┌─ Page text

MIME-Version: 1.0
References: <20230130130739.563628-1-arnd@kernel.org> <Y9fITnjnIuDz8NYw@dhcp22.suse.cz>
 <CAG_fn=UC-zPKfXvhnXO-Hb7Wp3+BJyT4WvotATigigb63N0tdA@mail.gmail.com> <Y9kwTXhAQiEWz0IJ@dhcp22.suse.cz>
In-Reply-To: <Y9kwTXhAQiEWz0IJ@dhcp22.suse.cz>
From:   Alexander Potapenko <glider@google.com>
Date:   Tue, 31 Jan 2023 17:03:48 +0100
Message-ID: <CAG_fn=XLRa0hz0R5JpLLWhe62669yGcT_ME5g8hEVo4yuXuOmg@mail.gmail.com>
Subject: Re: [PATCH] mm: extend max struct page size for kmsan
To:     Michal Hocko <mhocko@suse.com>
Cc:     Arnd Bergmann <arnd@kernel.org>,
        Andrew Morton <akpm@linux-foundation.org>,
        Alexander Duyck <alexander.h.duyck@linux.intel.com>,
        Arnd Bergmann <arnd@arndb.de>,
        "Matthew Wilcox (Oracle)" <willy@infradead.org>,
        David Hildenbrand <david@redhat.com>,
        "Liam R. Howlett" <Liam.Howlett@oracle.com>,
        John Hubbard <jhubbard@nvidia.com>,
        Naoya Horiguchi <naoya.horiguchi@nec.com>,
        Hugh Dickins <hughd@google.com>,
        Suren Baghdasaryan <surenb@google.com>,
        Alex Sierra <alex.sierra@amd.com>, linux-mm@kvack.org,
        linux-kernel@vger.kernel.org, pasha.tatashin@soleen.com
Content-Type: text/plain; charset="UTF-8"
Precedence: bulk

> > Right now KMSAN allocates its metadata at boot time, when tearing down memblock.
> > At that point only a handful of memory ranges exist, and it is pretty
> > easy to carve out some unused pages for the metadata for those ranges,
> > then divide the rest evenly and return 1/3 to the system, spending 2/3
> > to keep the metadata for the returned pages.
> > I tried allocating the memory lazily (at page_alloc(), for example),
> > and it turned out to be very tricky because of fragmentation: for an
> > allocation of a given order, one needs shadow and origin allocations
> > of the same order [1], and alloc_pages() simply started with ripping
> > apart the biggest chunk of memory available.
>
> page_ext allocation happens quite early as well. There shouldn't be any
> real fragmentation that early during the boot.

Assuming we are talking about the early_page_ext_enabled() case, here
are the init functions that are executed between kmsan_init_shadow()

└─

# What is being asked:
Use the email about the KMSAN patch to answer these questions.
(a) What is the subject line of the email?
(b) When does KMSAN allocate its metadata, according to the quoted passage that begins "Right now"?
(c) Which case does the reply assume is being discussed, in the sentence that begins "Assuming we are talking about"?

┌─ Data segment

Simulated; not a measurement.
{"formula": "Pb3SnTe4", "space_group": "Pm-3m", "property": "surface energy and band edges", "of": {"face": "(2 1 0)", "terminations": ["Pb2Te2, with PbSnTe2 at 1.44 Å beneath it as cut", "PbSnTe2, with Pb2Te2 at 1.44 Å beneath it as cut"]}, "method": {"name": "r²SCAN+rVV10 on a slab, with HSE06 for the band edges that are marked so", "program": "dft", "known_error": "In our tests on ten faces, ionisation energies were on average 0.4 eV off in HSE06 and 0.8 in r²SCAN, and up to 1.1 and 1.7 too low (MgO), and seven faces' affinities 0.3 and 0.4 eV off on average, and up to 0.9 and 1.2; the surface energy is untested."}, "notes": ["The cut breaks 9.7 Pb–Te (3.23 Å) and 3.2 Sn–Te (3.23 Å) bonds per nm², for the two new faces together.", "The slab's two sides differ, so its energy and stress are their means, and any pair of numbers is in the order of the terminations.", "The slab is bare and stoichiometric. A learned potential (PET-OMat) chose its cut and starting positions, from which r²SCAN+rVV10 relaxed it, with its middle held. A reconstruction may have been missed.", "The remaining notes are on the crystal's structure and ground state.", "Without spin–orbit coupling, the gap in r²SCAN+rVV10 of a compound of Pb, Bi or Po can be far wider than the real one, as it is in PbTe and Bi₂Te₃.", "With spin–orbit coupling a gap in r²SCAN+rVV10 is usually too narrow, so it needn't be nearer the real one than the gap without."], "caution": "Some of these results are doubtful; see the notes after them.", "structure": {"cell": {"a": 6.454}, "sites": [["Pb", "3c", 0, 0.5, 0.5], ["Sn", "1a", 0, 0, 0], ["Te", "1b", 0.5, 0.5, 0.5], ["Te", "3d", 0.5, 0, 0]], "relaxed_in": "r²SCAN+rVV10", "starting_structure": "an ordered model of a disordered alloy, made by putting other elements into a structure from the Materials Project or the Crystallography Open Database and relaxing it with the learned potential PET-OMat", "slab": {"atoms": 48, "thickness_A": 17.3, "surface_cell": {"a": 6.45, "b": 14.43, "gamma": 90.0}}}, "values": {"mean_surface_energy_J_per_m2": 0.41, "ionisation_energy_eV": [3.92, 4.02], "electron_affinity_eV": [3.72, 3.82], "ionisation_energy_hse06_eV": [4.0, 4.09], "electron_affinity_hse06_eV": [3.64, 3.73], "mean_tensile_surface_stress_averaged_over_directions_N_per_m": 0.1, "outer_atoms_move_out_from_slab_middle_A": [{"Pb": -0.24, "Te": 0.01}, {"Pb": -0.23, "Sn": -0.34, "Te": -0.03}]}, "ground_state": {"method": "r²SCAN+rVV10", "program": "dft", "energy_above_hull_meV_per_atom": 5, "magnetic_order": "none"}, "notes_on_the_results": {"notes": ["The values leave out spin–orbit coupling, which takes the crystal's gap from 0.20 to 0.00 eV, and can move both band edges. If it inverts the bands, the real face may have states that cross the gap.", "Another cut of this face gives 0.44 J/m², as the mean of its two sides."]}, "run_times": {"this_property": ["The learned potential PET-OMat, first guess at the structure, which DFT may not use (8 atoms): 8 s on 4 vCPUs (Intel Xeon).", "The learned potential PET-OMat, screening and relaxations of candidate slabs, 3 runs (at most 128 atoms): from 29 s (1 face) to 84 s (7 faces) on 16 vCPUs, summing to 2.5 min.", "r²SCAN+rVV10 single point, 12 runs (cell with vacuum): from 13 s (24 atoms, 25 k-points) to 61 s (48 atoms, 10 k-points) on 16 vCPUs (AMD EPYC), summing to 7.6 min.", "r²SCAN+rVV10 single point, 6 runs: from 9 s (8 atoms, 160 k-points) to 37 s (24 atoms, 6 k-points, cell with vacuum) on 4 vCPUs (AMD EPYC), summing to 98 s.", "r²SCAN+rVV10 relaxation in a fixed cell, 8 runs (cell with vacuum): from 13 s (16 atoms, 16 k-points, 4 steps) to 79 s (48 atoms, 8 k-points, 5 steps) on 16 vCPUs (AMD EPYC), summing to 6.5 min.", "r²SCAN+rVV10 single point with band energies, 4 runs (cell with vacuum): from 23 s (24 atoms, 25 k-points, bands at 10 k-points) to 3.7 min (48 atoms, 10 k-points, bands at 14 k-points) on 16 vCPUs, summing to 7.5 min.", "r²SCAN+rVV10 single point with band energies, 2 runs (8 atoms, bands at 1 k-point): 6 s (5×5×5 k-mesh) and 7 s (54 k-points) on 4 vCPUs (AMD EPYC).", "HSE06 single point with band energies, 4 runs (8 atoms, 54 k-points): from 15 s to 27 s (both of those: bands at 2 k-points) on 16 vCPUs (AMD EPYC), summing to 85 s.", "HSE06 single point, 4 runs (cell with vacuum): from 2.2 min (16 atoms, 9 k-points) to 39 min (32 atoms, 6 k-points) on 16 vCPUs (AMD EPYC), summing to 86 min.", "Together these used 30 vCPU-hours.", "These runs were for 4 cuts of its faces together."]}}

└─

# Result of the task:
(a) The subject line is "Re: [PATCH] mm: extend max struct page size for kmsan".
(b) KMSAN allocates its metadata at boot time, when tearing down memblock.
(c) The reply assumes that the early_page_ext_enabled() case is being discussed.